*** Opening of Document segment ***
Outside the conventional perimeter, software firewalls installed on mobile clients help move protection outside the bricks and mortar of the corporate boundaries, to slow the spread of mal-ware that can gain entry in Starbucks, traverse a VPN and run loose in the network core.
The intelligent integration of security functions, controlled by software that enforces intelligent policies, will be one of the great migrations of the year. Ask any vendor claiming to have an enterprise policy framework how many companies have partnered with them to let their products be queried and/or controlled by the central management console. The partnership issue should be more readily resolved by the industry giants that have introduced their own policy and access-control systems.
Both Cisco Systems with its NAC and Microsoft with NAP are building network-control frameworks on the basis of technology and products that are in the field, though neither company expects to have production deployments before the middle of the year.
At the same time, agencies and organizations have begun the work of building standards–the National Institute for Standards and Testing published ANSI INCITS 359-2004 (for role-based access control) in February 2004, and other organizations have committees beginning to look at the requirements for standards.
*** Close of Document segment ***
_What you will do_.
List the three things that, according to the passage on network security, mal-ware can do.
*** Opening of Extracted data ***
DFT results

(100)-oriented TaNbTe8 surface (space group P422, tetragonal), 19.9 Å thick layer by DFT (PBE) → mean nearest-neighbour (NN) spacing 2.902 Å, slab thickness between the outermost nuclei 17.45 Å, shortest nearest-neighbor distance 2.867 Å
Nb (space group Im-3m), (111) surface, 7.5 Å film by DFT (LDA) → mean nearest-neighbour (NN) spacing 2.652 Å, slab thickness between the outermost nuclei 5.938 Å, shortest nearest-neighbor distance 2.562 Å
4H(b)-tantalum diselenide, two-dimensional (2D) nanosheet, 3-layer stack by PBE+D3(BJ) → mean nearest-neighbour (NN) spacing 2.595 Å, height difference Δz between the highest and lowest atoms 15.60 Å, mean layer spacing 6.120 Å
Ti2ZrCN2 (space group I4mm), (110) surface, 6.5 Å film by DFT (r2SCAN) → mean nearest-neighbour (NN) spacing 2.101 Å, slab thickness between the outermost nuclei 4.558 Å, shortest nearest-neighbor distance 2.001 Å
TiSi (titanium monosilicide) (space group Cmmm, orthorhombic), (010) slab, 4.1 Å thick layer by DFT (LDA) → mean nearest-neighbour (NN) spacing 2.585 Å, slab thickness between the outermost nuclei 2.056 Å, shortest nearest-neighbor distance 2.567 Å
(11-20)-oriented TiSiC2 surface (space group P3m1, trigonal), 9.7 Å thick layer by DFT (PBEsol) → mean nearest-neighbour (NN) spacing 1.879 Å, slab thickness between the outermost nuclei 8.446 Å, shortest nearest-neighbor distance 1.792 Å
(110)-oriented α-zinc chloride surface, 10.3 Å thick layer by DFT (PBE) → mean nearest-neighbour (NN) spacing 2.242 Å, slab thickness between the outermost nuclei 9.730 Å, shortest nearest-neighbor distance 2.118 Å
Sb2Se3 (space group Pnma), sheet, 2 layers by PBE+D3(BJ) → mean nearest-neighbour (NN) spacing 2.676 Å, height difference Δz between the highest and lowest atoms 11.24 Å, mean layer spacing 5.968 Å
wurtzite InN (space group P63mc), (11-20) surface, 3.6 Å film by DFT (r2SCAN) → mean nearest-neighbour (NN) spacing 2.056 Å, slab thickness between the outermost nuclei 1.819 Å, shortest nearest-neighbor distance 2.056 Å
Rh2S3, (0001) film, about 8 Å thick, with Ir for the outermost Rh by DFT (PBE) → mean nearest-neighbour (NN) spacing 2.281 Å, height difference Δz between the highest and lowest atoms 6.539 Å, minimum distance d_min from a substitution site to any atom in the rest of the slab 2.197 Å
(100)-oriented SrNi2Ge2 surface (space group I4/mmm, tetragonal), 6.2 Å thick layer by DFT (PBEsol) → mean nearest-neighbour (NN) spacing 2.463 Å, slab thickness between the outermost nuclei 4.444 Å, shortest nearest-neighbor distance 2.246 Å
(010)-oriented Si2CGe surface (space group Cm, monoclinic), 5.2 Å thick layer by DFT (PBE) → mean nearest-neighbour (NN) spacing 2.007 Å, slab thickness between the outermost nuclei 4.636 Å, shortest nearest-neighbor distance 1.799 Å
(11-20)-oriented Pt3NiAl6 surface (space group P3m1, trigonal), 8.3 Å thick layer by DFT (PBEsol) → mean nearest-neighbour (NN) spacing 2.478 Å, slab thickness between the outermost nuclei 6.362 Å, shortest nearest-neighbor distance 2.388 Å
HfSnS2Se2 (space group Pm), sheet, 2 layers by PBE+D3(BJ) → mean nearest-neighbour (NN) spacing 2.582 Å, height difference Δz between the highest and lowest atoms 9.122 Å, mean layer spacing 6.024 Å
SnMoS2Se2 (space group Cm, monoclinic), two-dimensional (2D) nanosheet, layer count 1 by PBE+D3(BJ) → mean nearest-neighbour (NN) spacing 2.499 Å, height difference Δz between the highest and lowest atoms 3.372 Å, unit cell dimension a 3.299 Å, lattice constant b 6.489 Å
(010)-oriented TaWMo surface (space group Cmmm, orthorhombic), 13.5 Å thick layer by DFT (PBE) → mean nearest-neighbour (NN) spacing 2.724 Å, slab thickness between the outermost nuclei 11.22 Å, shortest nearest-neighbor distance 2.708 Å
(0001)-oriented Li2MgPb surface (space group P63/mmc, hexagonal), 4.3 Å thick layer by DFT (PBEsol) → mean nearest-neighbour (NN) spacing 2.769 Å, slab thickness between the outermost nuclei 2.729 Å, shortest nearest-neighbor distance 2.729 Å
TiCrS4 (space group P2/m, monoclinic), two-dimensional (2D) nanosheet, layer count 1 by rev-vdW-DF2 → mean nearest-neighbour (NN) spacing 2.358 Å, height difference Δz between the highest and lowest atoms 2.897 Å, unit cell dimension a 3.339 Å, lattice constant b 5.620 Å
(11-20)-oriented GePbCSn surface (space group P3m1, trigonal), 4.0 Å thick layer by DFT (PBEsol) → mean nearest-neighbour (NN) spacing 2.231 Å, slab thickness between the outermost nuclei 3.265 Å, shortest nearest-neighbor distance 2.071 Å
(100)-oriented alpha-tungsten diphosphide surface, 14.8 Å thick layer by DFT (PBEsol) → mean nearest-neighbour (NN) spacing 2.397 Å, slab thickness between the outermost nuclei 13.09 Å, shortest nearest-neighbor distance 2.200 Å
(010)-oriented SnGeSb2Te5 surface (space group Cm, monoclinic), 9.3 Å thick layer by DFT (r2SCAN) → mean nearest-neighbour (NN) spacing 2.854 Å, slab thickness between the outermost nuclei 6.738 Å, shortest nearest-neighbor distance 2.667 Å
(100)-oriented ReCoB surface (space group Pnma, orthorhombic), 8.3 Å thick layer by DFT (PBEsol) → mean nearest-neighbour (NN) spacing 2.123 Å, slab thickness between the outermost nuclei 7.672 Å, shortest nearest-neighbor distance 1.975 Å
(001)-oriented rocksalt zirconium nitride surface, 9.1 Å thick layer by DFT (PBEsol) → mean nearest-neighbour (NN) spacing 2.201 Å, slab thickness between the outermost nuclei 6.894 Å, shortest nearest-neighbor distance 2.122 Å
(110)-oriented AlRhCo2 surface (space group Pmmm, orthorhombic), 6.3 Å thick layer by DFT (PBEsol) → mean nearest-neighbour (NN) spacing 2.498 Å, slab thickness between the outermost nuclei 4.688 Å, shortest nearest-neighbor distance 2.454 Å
*** Close of Extracted data ***
_Answer section_.
- Gain entry in Starbucks
- Traverse a VPN
- Run loose in the network core